In fact, SMTP never looks at the message headers at all; as far as SMTP is concerned, the email message (headers and all) is just one big blob that it shuttles around. Many SMTP clients are perfectly happy to deliver email with badly broken or entirely nonexistent message headers.
The SMTP protocol
Like many Internet protocols, SMTP operates by sending lines of text back and forth between the client and the server. The client sends commands and eventually the email message, and the server sends back responses to tell the client if the server accepted the command or if something went wrong.
Server responses always come in a special format: three digits, a space (or a dash), and then some free-format text (in error messages, this is usually intended for users to read; otherwise it is generally just noise). If there is a dash after the third digit instead of a space, further lines of response follow; otherwise, this is the last line. The only really important thing about the response is the first digit, like so:
Code | Meaning |
---|---|
2xx | everything is fine, go on |
4xx | temporary problem, try again later |
5xx | permanent error, give up |
Errors can happen at any time, so at any response a server can send a temporary or a permanent error instead of the go ahead indication the client was expecting.
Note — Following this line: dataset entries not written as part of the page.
[r²SCAN] LaRu2SiP (I4mm): optical dielectric constant (real part, 633 nm) = 8.1, optical dielectric constant (imaginary part, 633 nm) = 13
[r²SCAN] Zn6As5 (R-3c): optical dielectric constant (real part, 633 nm) = 18, optical dielectric constant (imaginary part, 633 nm) = 3.6
[r²SCAN] Ag6SiO4(SeO4) (I4_1/amd): optical dielectric constant (real part, 633 nm) = 6.0, optical dielectric constant (imaginary part, 633 nm) = 0.74
[r²SCAN] La4Ni3Ag (Pmm2): optical dielectric constant (real part, 633 nm) = -0.87, optical dielectric constant (imaginary part, 633 nm) = 20
[r²SCAN] Ca2AgIn (P4/mmm): optical dielectric constant (real part, 633 nm) = -4.4, optical dielectric constant (imaginary part, 633 nm) = 7.8
[r²SCAN] LaYPt10 (Pmmm): optical dielectric constant (real part, 633 nm) = -7.3, optical dielectric constant (imaginary part, 633 nm) = 24
[r²SCAN+rVV10] Ca2La4Bi3N2 (I4/mmm): optical dielectric constant (real part, 633 nm) = 12, optical dielectric constant (imaginary part, 633 nm) = 6.3
[r²SCAN+rVV10] Fr2Rb2CuO2 (C2/m): optical dielectric constant (real part, 633 nm) = 1.8, optical dielectric constant (imaginary part, 633 nm) = 1.0
[r²SCAN] LaY2Pt2AgIn3 (Amm2): optical dielectric constant (real part, 633 nm) = -2.7, optical dielectric constant (imaginary part, 633 nm) = 20
[r²SCAN] La4Pd5Cu2 (P2/m): optical dielectric constant (real part, 633 nm) = 2.3, optical dielectric constant (imaginary part, 633 nm) = 14
[r²SCAN] Ca3PdPt8 (R-3m): optical dielectric constant (real part, 633 nm) = -10, optical dielectric constant (imaginary part, 633 nm) = 22
[r²SCAN] Y6P5Se (C2/m): optical dielectric constant (real part, 633 nm) = 10, optical dielectric constant (imaginary part, 633 nm) = 7.0
[r²SCAN] Sr2CuZn4Ga3 (P-4m2): optical dielectric constant (real part, 633 nm) = -5.0, optical dielectric constant (imaginary part, 633 nm) = 18
[r²SCAN] Ca2Ru2Zn (Immm): optical dielectric constant (real part, 633 nm) = 2.8, optical dielectric constant (imaginary part, 633 nm) = 19
[r²SCAN] MgNiCuZn (F-43m): optical dielectric constant (real part, 633 nm) = -5.0, optical dielectric constant (imaginary part, 633 nm) = 8.7
[r²SCAN] Ti3Mn2Pt (P4/mmm): optical dielectric constant (real part, 633 nm) = 10, optical dielectric constant (imaginary part, 633 nm) = 32
[r²SCAN] NbIrAuZn (P4mm): optical dielectric constant (real part, 633 nm) = 2.7, optical dielectric constant (imaginary part, 633 nm) = 25
[r²SCAN] PtCu3Au2 (Cmmm): optical dielectric constant (real part, 633 nm) = -12, optical dielectric constant (imaginary part, 633 nm) = 16
[r²SCAN] VW2B4 (Immm): optical dielectric constant (real part, 633 nm) = -9.1, optical dielectric constant (imaginary part, 633 nm) = 19
[r²SCAN] Mg2AuGa2 (C2/m): optical dielectric constant (real part, 633 nm) = -5.5, optical dielectric constant (imaginary part, 633 nm) = 23
[r²SCAN] NdIrGe2 (Immm): optical dielectric constant (real part, 633 nm) = 6.7, optical dielectric constant (imaginary part, 633 nm) = 15
[r²SCAN+rVV10] LaNiBi2 (P4/nmm): optical dielectric constant (real part, 633 nm) = 2.0, optical dielectric constant (imaginary part, 633 nm) = 14
[r²SCAN] Ti4CuAg (P4/mmm): optical dielectric constant (real part, 633 nm) = -1.6, optical dielectric constant (imaginary part, 633 nm) = 30
[r²SCAN] Ti3TaFe2 (P4/mmm): optical dielectric constant (real part, 633 nm) = 2.9, optical dielectric constant (imaginary part, 633 nm) = 26
[r²SCAN] CaCu4Zn4 (I4/m): optical dielectric constant (real part, 633 nm) = -15, optical dielectric constant (imaginary part, 633 nm) = 9.6
[r²SCAN] HfMnRh2 (Fm-3m): optical dielectric constant (real part, 633 nm) = 3.8, optical dielectric constant (imaginary part, 633 nm) = 16
[r²SCAN] Sc3IrPd2Sn3 (P-62m): optical dielectric constant (real part, 633 nm) = 15, optical dielectric constant (imaginary part, 633 nm) = 27
[r²SCAN] PdAu3 (I4/mmm): optical dielectric constant (real part, 633 nm) = -6.0, optical dielectric constant (imaginary part, 633 nm) = 14
[r²SCAN] Ba2Ag6ZnSn (R-3m): optical dielectric constant (real part, 633 nm) = -6.0, optical dielectric constant (imaginary part, 633 nm) = 13
[r²SCAN] Ca5Cu2Ga (I4/mcm): optical dielectric constant (real part, 633 nm) = -9.0, optical dielectric constant (imaginary part, 633 nm) = 11
[r²SCAN] Ir2Cu3 (R-3m): optical dielectric constant (real part, 633 nm) = -19, optical dielectric constant (imaginary part, 633 nm) = 26
[r²SCAN] HfCo2Si2 (I4/mmm): optical dielectric constant (real part, 633 nm) = 0.84, optical dielectric constant (imaginary part, 633 nm) = 18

Calculated properties

## Ni20B6Sn3 in Fm-3m, neutral Ni monovacancy (14-fold site), 29-atom cell
DFT-PBEsol results
remark: doubtful
total magnetic moment per cell: 0.001 Bohr magnetons

## CdHgSeTe in R3m, Sb substitutional on Se, 1 in 7
DFT-PBE results
remark: doubtful
total magnetic moment per cell: 0.239 Bohr magnetons
highest spin moment of any atom: 0.031 Bohr magnetons

## ZnInAlO4 in Imma, neutral In vacancy, 28-atom cell
DFT-PBEsol results
total magnetic moment per cell: 3 Bohr magnetons
highest spin moment of any atom: 0.328 Bohr magnetons

## TiSiC2 in P3m1, N substitutional on C (site 2 of 6), 1 in 24
DFT-r2SCAN results
total magnetic moment per cell: 0.996 Bohr magnetons
highest spin moment of any atom: 0.104 Bohr magnetons

## Mg6ZnO7 in C2/m, Sb substitutional on Mg (site 3 of 3), 1 in 18
mBJ results
total magnetic moment per cell: 1 Bohr magnetons
highest spin moment of any atom: 0.257 Bohr magnetons

## MnSe in R-3m, Te substituting for Se, 1 in 14
DFT-PBEsol results
remark: doubtful
total magnetic moment per cell: 0.000 Bohr magnetons

## zinc tin nitride in R3m, neutral Zn monovacancy, 28-atom cell
DFT (LDA) results
remark: doubtful: the moment doesn't fit the electron count, so bands are partly filled on this k-mesh
total magnetic moment per cell: 1.212 Bohr magnetons
highest spin moment of any atom: 0.208 Bohr magnetons

## InAl2N3 in P3m1, Si substitutional on Al (site 2 of 4), 1 in 12
DFT-r2SCAN results
remark: doubtful
total magnetic moment per cell: 0.125 Bohr magnetons
highest spin moment of any atom: 0.008 Bohr magnetons

## BiOBr, Zn substituting for Bi in a sheet, 1 in 8
DFT-PBEsol results
remark: doubtful: the moment doesn't fit the electron count, so bands are partly filled on this k-mesh
total magnetic moment per cell: 0.783 Bohr magnetons
highest spin moment of any atom: 0.063 Bohr magnetons

## B1 lithium hydride, neutral Li monovacancy, 54-atom cell
DFT-PBE results
remark: doubtful
total magnetic moment per cell: 0.000 Bohr magnetons
highest spin moment of any atom: 0.000 Bohr magnetons

## tungsten(VI) oxide in Pmmn, Ta substitutional on W, under -1% of biaxial strain in the (100) plane, 1 in 8
DFT-PBEsol results
remark: doubtful: the moment doesn't fit the electron count, so bands are partly filled on this k-mesh
total magnetic moment per cell: 0.778 Bohr magnetons
highest spin moment of any atom: 0.063 Bohr magnetons

## CaPtO3 in Cmcm, neutral Ca antisite on the Pt site, 30-atom cell
DFT-r2SCAN results
total magnetic moment per cell: 2 Bohr magnetons
highest spin moment of any atom: 0.287 Bohr magnetons

## CdZn4S5 in R3m, N substitutional on S (site 2 of 5), 20% N
DFT-PBE results
total magnetic moment per cell: 0.903 Bohr magnetons
highest spin moment of any atom: 0.504 Bohr magnetons

## Mg3MnO4 in C2/m, Ni substituting for Mn, 1 in 6
DFT-HSE06 results
total magnetic moment per cell: 3 Bohr magnetons
highest spin moment of any atom: 4.209 Bohr magnetons

## MoSeTe in P3m1, Nb substitutional on Mo (site 2 of 4), 8.33% Nb
rev-vdW-DF2 results
remark: doubtful
total magnetic moment per cell: 0.301 Bohr magnetons
highest spin moment of any atom: 0.083 Bohr magnetons

## β-gallium(II) sulfide, neutral S antisite on the Ga site, 32-atom cell
PBE+D3(BJ) results
total magnetic moment per cell: 1 Bohr magnetons
highest spin moment of any atom: 0.304 Bohr magnetons

## KLaTi2O6 in P4/mmm, Ba substitutional on La, 1 in 4
WC results
remark: doubtful
total magnetic moment per cell: 0.492 Bohr magnetons
highest spin moment of any atom: 0.030 Bohr magnetons

## wurtzite aluminum nitride in P6_3mc, C substitutional on N, 5.56% C
DFT-r2SCAN results
total magnetic moment per cell: 0.998 Bohr magnetons
highest spin moment of any atom: 0.315 Bohr magnetons

## arsenic tritelluride, neutral Te antisite on the As site in a sheet, 30-atom cell
DFT-PBEsol results
remark: doubtful: it relaxed to a cell whose proportions differ from the given one's by over 8%
total magnetic moment per cell: 1 Bohr magnetons
highest spin moment of any atom: 0.169 Bohr magnetons

## Al5AsSb4 in R3m, Sn substitutional on Sb (site 4 of 4), 1 in 16
DFT-PBEsol results
remark: doubtful: the moment doesn't fit the electron count, so bands are partly filled on this k-mesh
total magnetic moment per cell: 0.556 Bohr magnetons
highest spin moment of any atom: 0.093 Bohr magnetons

## Ba2ScTaO6 in Amm2, N substitutional on O (next to 2 Ta), 1 in 18
DFT-PBE results
remark: doubtful: the moment doesn't fit the electron count, so bands are partly filled on this k-mesh
total magnetic moment per cell: 0.555 Bohr magnetons
highest spin moment of any atom: 0.197 Bohr magnetons

## thortveitite-type scandium disilicate, Ti substitutional on Sc, 1 in 10
RPBE results
total magnetic moment per cell: 1 Bohr magnetons
highest spin moment of any atom: 0.883 Bohr magnetons

## Bi2Si3O9 in P6_3/m, Hf substitutional on Bi, 1 in 4
HSE06@PBE results
remark: doubtful
total magnetic moment per cell: 1 Bohr magnetons

## Y3InN4 in R-3m, neutral In monovacancy, under +1.2% of biaxial strain in the (0001) plane ({111} on the underlying cubic axes), 32-atom cell
DFT (LDA) results
remark: doubtful: the moment doesn't fit the electron count, so bands are partly filled on this k-mesh
total magnetic moment per cell: 0.867 Bohr magnetons
highest spin moment of any atom: 0.088 Bohr magnetons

Simulation summary

r2SCAN+U+rVV10 gives monoclinic Cl₆CuMn₂Tl [C2/c] a cell volume per atom of 27 Å^3/atom.
r2SCAN predicts that the 193Ir Mössbauer spectrum of NaMgIrO4 [Imma] has an Ir isomer shift δ (vs. Ir metal) of 0.21 mm/s.
r2SCAN gives rhombohedral Al₃Hf₂V [R3̄m] a Bader volume averaged over Hf sites of 17.6 Å3, a Bader volume averaged over V sites of 15.7 Å3 and a Bader volume averaged over Al sites of 17.7 Å3.
r2SCAN+rVV10 predicts that monoclinic GeKScTe₃ [P2₁/m] has a calculated bandgap of 0.9 eV.
r2SCAN predicts that orthorhombic RuSiZr [Pnma] has a Ru NQCC (absolute value) of 58.4 MHz, a highest ν_NQR(Ru) of 16.2 MHz, an electric field gradient Vzz at Si of 1.67 ×10²¹ V/m² and an asymmetry parameter of the electric field gradient at Si of 0.34.
r2SCAN gives hexagonal AgAuIn₃PtY₃ [P6̄] an absorption cross section per particle volume (C_abs/V) for a small sphere immersed in water, 400 to 700 nm of 16 μm²/μm³ and an absorption cross section per particle volume (C_abs/V) for a small sphere immersed in water, 700 to 1350 nm of 3.8 μm²/μm³.
r2SCAN predicts that hexagonal Ge₃NZr₅ [P6₃/mcm] (remark: metallic, and in good metals electrons carry most of the heat) has a Wiedemann–Franz electronic thermal conductivity at 300 K of 11 W/m-K, a B/G of 1.53, a longitudinal wave speed cL of 6.24 km/s, a transverse acoustic velocity of 3.69 km/s, a mean sound velocity vm of 4.08 km/s, a Debye temperature θD of 469 K and a minimum lattice contribution to the thermal conductivity of 1.1 W/m-K.
r2SCAN gives monoclinic F₇IRb₂ [C2/c] a me* of 6.60 m_e.
r2SCAN+U+rVV10 gives triclinic C₁₂H₁₈Dy₂N₂NiO₂₀ [P1̄] an elastic stiffness C44 of 3.8 GPa, an elastic stiffness C55 of 13.6 GPa, an elastic stiffness C66 of 13.6 GPa, an elastic stiffness C14 of 0.5 GPa, an elastic stiffness C15 of -10.6 GPa and an elastic stiffness C16 of -14.3 GPa.
r2SCAN predicts that the 193Ir Mössbauer parameters of tetragonal Ir₈W [I4/mmm] has an average Mössbauer isomer shift (IS) referenced to iridium metal of 0.19 mm/s.
r2SCAN+rVV10 predicts that CsPbBiTe3 [P21/m] has an electric field gradient Vzz at Cs of -4.62 ×10²¹ V/m², an asymmetry parameter of the electric field gradient at Cs of 0.23, a Cs NQCC (absolute value) of 0.383 MHz, a highest ν_NQR(Cs) of 0.082 MHz, an electric field gradient Vzz at Pb of -10.8 ×10²¹ V/m² and an asymmetry parameter of the electric field gradient at Pb of 0.60.
r2SCAN gives tetragonal PdPt₅Rh₄ [P4/mmm] a compression modulus of 244 GPa.
r2SCAN predicts that orthorhombic Au₄CaSn₅ [Immm] has a width of the energy range where the principal components of Re ε differ in sign of 0.00 eV and a mean imaginary part of the interband dielectric function from 800 to 2500 nm of 42.
r2SCAN gives hexagonal C₂GeNb₄Sn [P6̄m2] a real part of the dielectric function at 633 nm of 1.6 and an imaginary relative permittivity (2nk) at 633 nm of 19.
r2SCAN gives Ta2Ni2Ir [P4/mbm] a cell volume per atom of 14 Å^3/atom.
r2SCAN+rVV10 predicts that rhombohedral Cl₆GeMgTl₂ [R3̄] has a hole effective mass in the ab plane of 2.8 m_e and a hole effective mass along the c axis of 3.7 m_e.
r2SCAN+rVV10 predicts that NaAg2SnF8 [P2/m] has an electric field gradient Vzz at Na of -1.95 ×10²¹ V/m², an asymmetry parameter of the electric field gradient at Na of 0.45, a Na NQCC (absolute value) of 4.90 MHz, a highest ν_NQR(Na) of 2.53 MHz, an electric field gradient Vzz at Ag of -8.10 ×10²¹ V/m² and an asymmetry parameter of the electric field gradient at Ag of 0.98.
r2SCAN predicts that Na4Y3CrS8 [R-3m] has a formation energy per atom of -1.9 eV atom⁻¹.
r2SCAN predicts that orthorhombic Au₈Cu₃In₂ [Cmmm] has a mean imaginary part of the interband dielectric function from 800 to 2500 nm of 44.
r2SCAN+rVV10 predicts that orthorhombic CaPSbSrZn [Cmc2₁] has a Zn–P nearest-neighbor distance of 2.32 angstrom, a Zn–Sb nearest-neighbor distance of 2.60 angstrom, a Ca–P nearest-neighbor distance of 2.96 angstrom and a Sr–P nearest-neighbor distance of 3.10 angstrom.
r2SCAN gives ZrRh4Zn2Ga [P4/mmm] a Zr 4d partial density of states at the Fermi level per eV per Zr atom of 0.22, a Rh 4d partial density of states at the Fermi level per eV per Rh atom of 0.28, a Zn 3d partial density of states at the Fermi level per eV per Zn atom of 0.005, a Ga 4s partial density of states at the Fermi level per eV per Ga atom of 0.005 and a Ga 4p partial density of states at the Fermi level per eV per Ga atom of 0.13.
r2SCAN+rVV10 gives monoclinic SSeTl [C2] an energy spacing of the two uppermost valence bands of 0.63 eV.
r2SCAN+U predicts that Li2PuTiF8 [I-4] has a Bader volume averaged over Li sites of 3.1 Å3, a Bader volume averaged over Pu sites of 17.1 Å3, a Bader volume averaged over Ti sites of 8.1 Å3 and a Bader volume averaged over F sites of 13.5 Å3.
r2SCAN gives Ta10Al6B [P-31m] a 5d-projected electron count per Ta site in the occupied bands of 4.0, a barycentre of the filled part of the Ta 5d band referenced to the Fermi energy of -2.11 eV, a 3p-projected electron count per Al site in the occupied bands of 2.4, a barycentre of the filled part of the Al 3p band referenced to the Fermi energy of -2.77 eV, a 2p-projected electron count per B site in the occupied bands of 2.6 and a barycentre of the filled part of the B 2p band referenced to the Fermi energy of -2.97 eV.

DFT results

crystal & space group & case & method & remark & result \\
\hline
GaAl3N4 & Cm & +2.4% biaxial strain in the (001) plane & PBEsol & - & strain energy per atom 13.84 meV/atom; half-trace of the in-plane stress tensor (compression negative) 8.506 GPa \\
rhombohedral Ba$_2$BiTaO$_6$ & - & +2% uniaxial strain along [0001], other dimensions held & PET-OMat-S (machine-learned potential) & - & strain energy per atom 3.348 meV/atom; σ (uniaxial, tension positive) 3.185 GPa \\
ordered W$_{0.5}$Mo$_{0.5}$S$_2$ & - & 2D form, +2% uniaxial strain in its plane, at right angles to a shortest lattice vector & Stillinger-Weber (force field) & - & strain energy per atom 3.819 meV/atom; uniaxial stress (tension positive) 2.134 N/m \\
ordered Ga$_{0.125}$Al$_{0.875}$As & P$\bar{4}$m2 & +3% biaxial strain in the (001) plane & PET-OMat-S+D3(BJ) (machine-learned potential) & - & strain energy per atom 13.03 meV/atom; half-trace of the in-plane stress tensor (compression negative) 2.983 GPa \\
CrTiZrN3 & Imm2 & +1% biaxial strain in the (001) plane, other dimensions held & MACE-MPA-0 (machine-learned potential) & - & strain energy per atom 2.996 meV/atom; half-trace of the in-plane stress tensor (compression negative) 4.552 GPa \\
ordered Hf$_{0.5}$Ti$_{0.5}$N & P4/mmm & +3% biaxial strain in the (001) plane & PBE & doubtful & strain energy per atom 32.08 meV/atom \\
Fe$_3$Co$_7$ & Amm2 & +2% biaxial strain in the (001) plane & EAM (force field) & - & strain energy per atom 5.828 meV/atom; half-trace of the in-plane stress tensor (compression negative) 3.892 GPa \\
O3-sodium chromite & R$\bar{3}$m & -3% uniaxial strain along [1-100], other dimensions held & MACE-MPA-0+D3(BJ) (machine-learned potential) & not the ground state & strain energy per atom 8.479 meV/atom; σ (uniaxial, tension positive) -8.827 GPa \\
4H-germanium & P6$_3$/mmc & +3% biaxial strain in the (0001) plane & r2SCAN & - & strain energy per atom 20.87 meV/atom; half-trace of the in-plane stress tensor (compression negative) 4.425 GPa \\
PtPdSi$_2$ & P2$_1$/m & -3% biaxial strain in the (010) plane, other dimensions held & PET-OMat-S (machine-learned potential) & - & strain energy per atom 32.48 meV/atom; half-trace of the in-plane stress tensor (compression negative) -12.27 GPa \\
SiCl$_3$ & C2/m & +6.75% shear strain between [010] and [100] & rev-vdW-DF2 & - & strain energy per atom 2.615 meV/atom; shearing stress 0.438 GPa \\
ReO3-type tungsten trioxide & - & -0.5% biaxial strain in the (001) plane & r2SCAN & - & strain energy per atom 1.745 meV/atom; half-trace of the in-plane stress tensor (compression negative) -3.636 GPa \\
SiGeC2 & P-6m2 & -2.25% biaxial strain in the (10-10) plane, other dimensions held & HSE06 & doubtful: it includes the strain energy of another functional's geometry & strain energy per atom 9.069 meV/atom \\
cadmium chloride (CdCl$_2$) & R$\bar{3}$m & +1.5% biaxial strain in the (0001) plane, other dimensions held & rev-vdW-DF2 & - & strain energy per atom 1.599 meV/atom; half-trace of the in-plane stress tensor (compression negative) 1.092 GPa \\
gallium antimonide-I & - & +2.4% biaxial strain in the (110) plane & revPBE & - & strain energy per atom 8.908 meV/atom \\
ordered Hg$_{0.5}$Zn$_{0.5}$S$_{0.5}$Te$_{0.5}$ & P3m1 & +1.5% biaxial strain in the (0001) plane & PBEsol & - & strain energy per atom 3.417 meV/atom; half-trace of the in-plane stress tensor (compression negative) 1.476 GPa \\
ordered Sn$_{0.2}$Si$_{0.8}$ & R3m & +1.2% biaxial strain in the (0001) plane & PBEsol & - & strain energy per atom 3.145 meV/atom; half-trace of the in-plane stress tensor (compression negative) 1.899 GPa \\
Ruddlesden-Popper Sr$_2$MnO$_4$ & - & +2.25% shear strain between [100] and [001] & SevenNet-l3i5 (machine-learned potential) & - & strain energy per atom 1.178 meV/atom; shearing stress 1.253 GPa \\
silver sulfide (Ag$_2$S) & Cmcm & +3% uniaxial strain along [100], other dimensions held & PBEsol & - & strain energy per atom 6.587 meV/atom; σ (uniaxial, tension positive) 3.568 GPa \\
HgAs$_2$O$_6$ & P$\bar{3}$1m & +0.75% biaxial strain in the (0001) plane & PBE & - & strain energy per atom 1.353 meV/atom; half-trace of the in-plane stress tensor (compression negative) 2.488 GPa \\
In$_2$SbAsSeTe$_5$ & Pm & -2% biaxial strain in the (001) plane & PBE+D3(BJ) & - & strain energy per atom 5.142 meV/atom; half-trace of the in-plane stress tensor (compression negative) -1.471 GPa \\
Sn$_2$Al & I4/mmm & -1.5% uniaxial strain along [110] & SevenNet-l3i5 (machine-learned potential) & - & strain energy per atom 0.165 meV/atom; σ (uniaxial, tension positive) -0.143 GPa \\
hcp silver & P6$_3$/mmc & +3% biaxial strain in the (0001) plane & PET-OMat-S (machine-learned potential) & - & strain energy per atom 12.11 meV/atom; half-trace of the in-plane stress tensor (compression negative) 3.316 GPa \\
10H-zinc sulfide & - & -2% uniaxial strain along [1-100] & Stillinger-Weber (force field) & - & strain energy per atom 1.688 meV/atom; σ (uniaxial, tension positive) -1.425 GPa \\
CdZn2O3 & Cm & +1.5% uniaxial strain along [100] & PET-OMat-S (machine-learned potential) & - & strain energy per atom 0.833 meV/atom; σ (uniaxial, tension positive) 1.332 GPa \\
ordered Ge$_{0.125}$Si$_{0.875}$C & P3m1 & +1.5% uniaxial strain along [0001], other dimensions held & PET-OMAD-S (machine-learned potential) & - & strain energy per atom 3.718 meV/atom; σ (uniaxial, tension positive) 7.420 GPa \\
InCuGa$_2$O$_4$ & P$\bar{6}$m2 & +1.6% biaxial strain in the (10-10) plane & PBE & - & strain energy per atom 5.899 meV/atom; half-trace of the in-plane stress tensor (compression negative) 4.573 GPa \\
CeRu2Si2 & I4/mmm & -0.5% biaxial strain in the (001) plane & PBEsol & - & strain energy per atom 0.988 meV/atom; half-trace of the in-plane stress tensor (compression negative) -1.675 GPa \\
ordered Hf$_{0.25}$Zr$_{0.5}$Ti$_{0.25}$O$_2$ & P2/m & +2% biaxial strain in the (001) plane, other dimensions held & PET-OMat-S (machine-learned potential) & - & strain energy per atom 14.38 meV/atom; half-trace of the in-plane stress tensor (compression negative) 8.933 GPa \\
Hg4SeTe3 & P-43m & -2.4% uniaxial strain along [111] & PBE+D3 & - & strain energy per atom 2.308 meV/atom; σ (uniaxial, tension positive) -1.024 GPa \\
Sr2IrVO6 & I4/m & +1% biaxial strain in the (110) plane & PET-OMAD-S+D3(BJ) (machine-learned potential) & - & strain energy per atom 2.536 meV/atom; half-trace of the in-plane stress tensor (compression negative) 3.597 GPa \\
zircon-type yttrium orthovanadate & - & -1.5% uniaxial strain along [110] & PBEsol & - & strain energy per atom 0.597 meV/atom; σ (uniaxial, tension positive) -0.886 GPa \\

A proper client must be able to cope with this, retrying temporary failures (but not too soon or too often) and giving up gracefully on permanent failures. (Tragically, there are improper clients out there in the world.)
A SMTP conversation between the client and the server goes in stages, each one initiated by the client doing something. A typical conversation will look like:
Client does: | Server normally responds with: |
---|---|
Connects to the server | 220 Helo there |
HELO client-hostname | 250 Pleased to meet you |
MAIL FROM:<Sender address> | 250 OK |
RCPT TO:<Recipient address> (May be repeated) |
250 OK |
DATA | 354 Start mail input; end with <CRLF>.<CRLF> |
Sends the actual email message | (Nothing, it's waiting for the . that ends the message) |
. | 250 OK, accepted for delivery |
At this point the email message has been sent. The client can now disconnect with a QUIT command, or it can send another email message by starting with the MAIL FROM step again (optionally sending a RSET command first).
The sender address is the email address that will receive email about delivery problems (mailing lists change this but not the From: email header so that they, and not the people sending to them, get messages about delivery problems). A special null sender address (MAIL FROM:<>) is used to signal that no one cares and no bounce notifications should be sent. Null senders are used when sending bounce messages themselves, and sometimes at other times.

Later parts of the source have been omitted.